Blue tags are 1000 year old fish weir stakes beneath a dairy pasture. Source: Byram pdf @ WARP website.
With estuarine sedimentation and, perhaps, tectonic adjustments, it is expected that some intertidal areas become near-shore land. Such a process is happening at such places as the leading edge of the Fraser River delta, for example. In the above picture, sedimentation has buried a fish weir, which is now found shallowly buried under a cow pasture.
Another weird weir is the one above found under a concrete bridge in sediments that appeared at first glance to be heavily disturbed. Apparently not! A good cautionary tale for assessing site potential and significance.
Anyway, if this doesn’t whet your appetite for some Oregon fish traps, then feast your eyes on the preserved latticework below, a small sample of the interesting findings and complete reportage found in Scott Byram‘s Ph.D. thesis “Brush Fences and Basket Traps: The Archaeology and Ethnohistory of Tidewater Weir Fishing on the Oregon Coast” which you can download here (click on the “download the paper” link, no direct linkage to PDF possible).
Additionally, readers might be interested in an intriguing and provocative paper by Robert Losey entitled “Animism As a Means of Exploring Archaeological Fishing Structures on Willapa Bay, Washington, USA”, you can view the source but not download the PDF here, the abstract of which reads:
Remnants of stationary fishing structures on the Northwest Coast of North America are commonly investigated by archaeologists, with most studies focusing on questions of function and chronology. Here it is argued that in Native Northwest Coast ontologies fish and fishing structures were considered animate and part of the social worlds within which humans and fish were engaged. Fish were considered capable of retaliating against those who treated them improperly, and one way of ensuring that no offence would occur was to dismantle fish traps when they were not in use. Using recently documented archaeological fishing structures on Willapa Bay, Washington, USA, as examples, it is argued that these and many other Northwest Coast archaeological fish traps were partially dismantled in the past.

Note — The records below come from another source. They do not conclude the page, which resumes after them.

DFT results

FrCsPtH2 in P4/mmm, 2 + 2 superlattice by PBEsol (remark: doubtful) -> harmonic average of the effective mass of holes over crystal directions 1.260 m_e
trigonal As2 Hf1 Rh2 in P-3m1 by MVS -> electronic density of states near the Fermi level (within about 0.4 eV) 0.507 states/eV per atom
orthorhombic ordered ScZr1.5Ti1.5P2 in Pmm2, 1 + 1 superlattice by r2SCAN -> theoretical band gap 0.00 eV
TiPd2Al in P63/mmc by PBEsol -> electronic density of states near the Fermi level (within about 0.4 eV) 0.667 states/eV per atom
orthorhombic Ag1 Au1 Ga2 S4 in P2221, 2 + 2 superlattice by r2SCAN -> electron band mass 0.18 m_e
tetragonal C1 Si1 Sn1 in I-4m2 by PET-OMat-S (machine-learned potential) -> E_form 0.59 eV per atom
SrNiRuSi2 in I-4m2 by PBEsol -> theoretical band gap 0.00 eV
tetragonal Si1 Ta2 in I4/mcm by r2SCAN+SOC -> theoretical band gap 0.00 eV [experimental value: band gap 0 eV (metallic, no gap)]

Simulation summary

r²SCAN+rVV10 predicts that PdPtBr4 in P-1, No. 2 has a mass density of 6.39 g/cm3, a ΔE vs. competing phases of 22 meV per atom and a crystal binding energy relative to isolated atoms of 3.07 eV atom⁻¹. HSE06 gives zircon thorium germanate a calculated energy gap of 5.8 eV. r²SCAN+rVV10 predicts that YScSe3 in Fdd2, No. 43 has a heat of formation of -2.1 eV atom⁻¹. r²SCAN+rVV10 gives Li3InCl6 (lithium indium chloride) in C2, No. 5 a mean atomic volume of 20 Å³ per atom.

When BeZnPb2As4 [I-4, #82] is calculated with BEEF-vdW, the density of states within about 0.4 eV of the Fermi level is 0.140 states/eV per atom.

First-principles data

When rhombohedral K₂TlAsCl₆ (R3) ((112̄0)-plane biaxial strain: -0.8%) is calculated with PBEsol, the energy relative to the unstrained cell is 0.263 meV/atom and the mean in-plane stress, positive in tension is -0.175 GPa.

Simulation summary

Compound  Symmetry  Case  Theory  Remark  Result  observed
ZrSiS  P4/nmm, No. 129  chlorine incorporated on the sulfur sublattice (ClS), 1/8 substitution  r2SCAN  -  substitution energy E_sub 0.75 eV  -
MgSiO3  C2/m, No. 12  (001) face, t_film = 5.6 Å  PBE  -  γ_surf 1.17 J/m2  -
zinc-blende ZnS  -  (110) face, t_film = 9.5 Å  HSE06  -  calculated band-gap energy 3.67 eV  bulk ZnS (sphalerite, F-43m): band gap = 3.54 eV (298 K)
ordered LiI0.5Cl0.5  P4/mmm, No. 123  -  HSE06  -  calculated band-gap energy 5.55 eV  -
ordered GaP0.4As0.6  R3m, No. 160  antimony incorporated on the arsenic sublattice (SbAs) (site 2 of 3), 1/12 substitution  PBEsol  -  substitution energy E_sub 0.75 eV  -
AlInGa4P4As2  Cm, No. 8  -  PET-MAD-S 1.6 (machine-learned potential)  -  volume 21.9 Å^3/atom  -
PtSSe  P2_1/m, No. 11  -  PBE+D3(BJ)  doubtful  density of states within about 0.2 eV of the Fermi energy 0.152 states/eV per atom  -
HfTi3Si2Ge2  Fmmm  -  PBE  -  average distance from Hf to its 12 nearest neighbors 2.864 Å  -
SnGe2Se2Te  P3m1, No. 156  phosphorus incorporated on the selenium sublattice (PSe) (6-fold site), x_P = 12.5%  PBE  -  lattice constant a 4.089 Å; c 10.78 Å; doped-site bond distance d_avg, averaged over the 6 nearest neighbours 2.833 Å; volume change per atom -2.119 %  -
LaY2S3  Immm, No. 71  -  PBE  -  formation energy -2.05 eV atom⁻¹  -
WGe  P2_13, No. 198  (001) face, t_film = 5.0 Å  PBE  -  density of states within about 0.2 eV of the Fermi energy 0.553 states/eV per atom  -
ordered Ga0.8Al0.2Sb  Imm2, No. 44  (100) face, t_film = 4.4 Å  LDA  -  calculated band-gap energy 1.02 eV  Ga0.8Al0.2Sb (alloy, F-43m): band gap = 0.94 eV (300 K, cast ingot, p-type 8.6e17 to 2.8e18 cm-3, optical)
WTe2  -  neutral tungsten antisite on the tellurium site (WTe) in a sheet, supercell of 36 atoms, under tellurium-rich conditions  SevenNet-l3i5 (machine-learned potential)  -  E_f 2.79 eV  -
ordered Ge0.8Si0.2  C2/m, No. 12  neutral native silicon interstitial (Si_{i}), supercell of 30 atoms, under silicon-rich conditions  PBE  -  E_f 3.17 eV  -
TiNbAlC  P-6m2, No. 187  neutral helium interstitial (He_{i}), pure-element reservoirs, 32-atom supercell  LDA  doubtful: it includes the strain energy of another functional's geometry  E_f 2.56 eV  -
ScCu2InO4  C2/m, No. 12  (010) face, t_film = 8.1 Å  PBEsol  -  γ_surf 1.03 J/m2  -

I haven’t fully digested this paper, but it is part of a very small and yet, I think, very promising trend in archaeology to take seriously, literally if you like, indigenous world views and spiritual beliefs as a key to unlocking otherwise inexplicable aspects of the archaeological record. Fish weirs, with their fine-grained temporality (that is, each stake is potentially dateable, meaning the process of maintenance and repair can be closely tracked, sometimes over centuries) offer an incredible resource for understanding deep cultural structures and environmental management strategies, at a nonetheless human scale. It’s an inspiring paper, as is the work in Oregon, in Comox, and elsewhere on the coast where weirs and traps are finally getting the attention they have long deserved.
Hi-
Today’s posting on fish weirs in Oregon reminded me of a question I have had ever since I heard of a site in Kennedy Lake (between Ucluelet and Tofino BC ). I have asked around (see below) about this.
Are there any other similar structures known in the Pacific NW?
My question was to Alan McMillan a year or so ago regarding a site in lower Kennedy Lake. The lower Kennedy River flows into Tofino Inlet (Clayoquot Sound). Kennedy Lake is historically known for its Sockeye Salmon runs. Sockeye spawn(ed?) along many of the lake’s beaches and in deep water at the inflow of the Clayoquot River at the north end of Clayoquot Arm.
Question:
There is a stone structure located in Kennedy Lake above the outflow into the Lower Kennedy River. It consists of a massive arched ‘weir’ , made of boulders, that stretches from the mouth of Staghorn Creek on the west side of the lake to the opposite east shore. Barry Campbell (Parks Canada Ret.) photographed it from the air maybe 20 years ago. A short article, with photo, was published by him in an archaeological journal (BC Archaeologist?). Are you familiar with this site?
Dr Alan McMillan’s response:
I’m only familiar with it through Barry’s photograph. It was published with a very short description in The Midden (Publication of the Archaeological Society of B.C.). I managed to locate it in a quick search. It’s in Vol. 26, No. 3, 1994. I don’t know of any further studies on this.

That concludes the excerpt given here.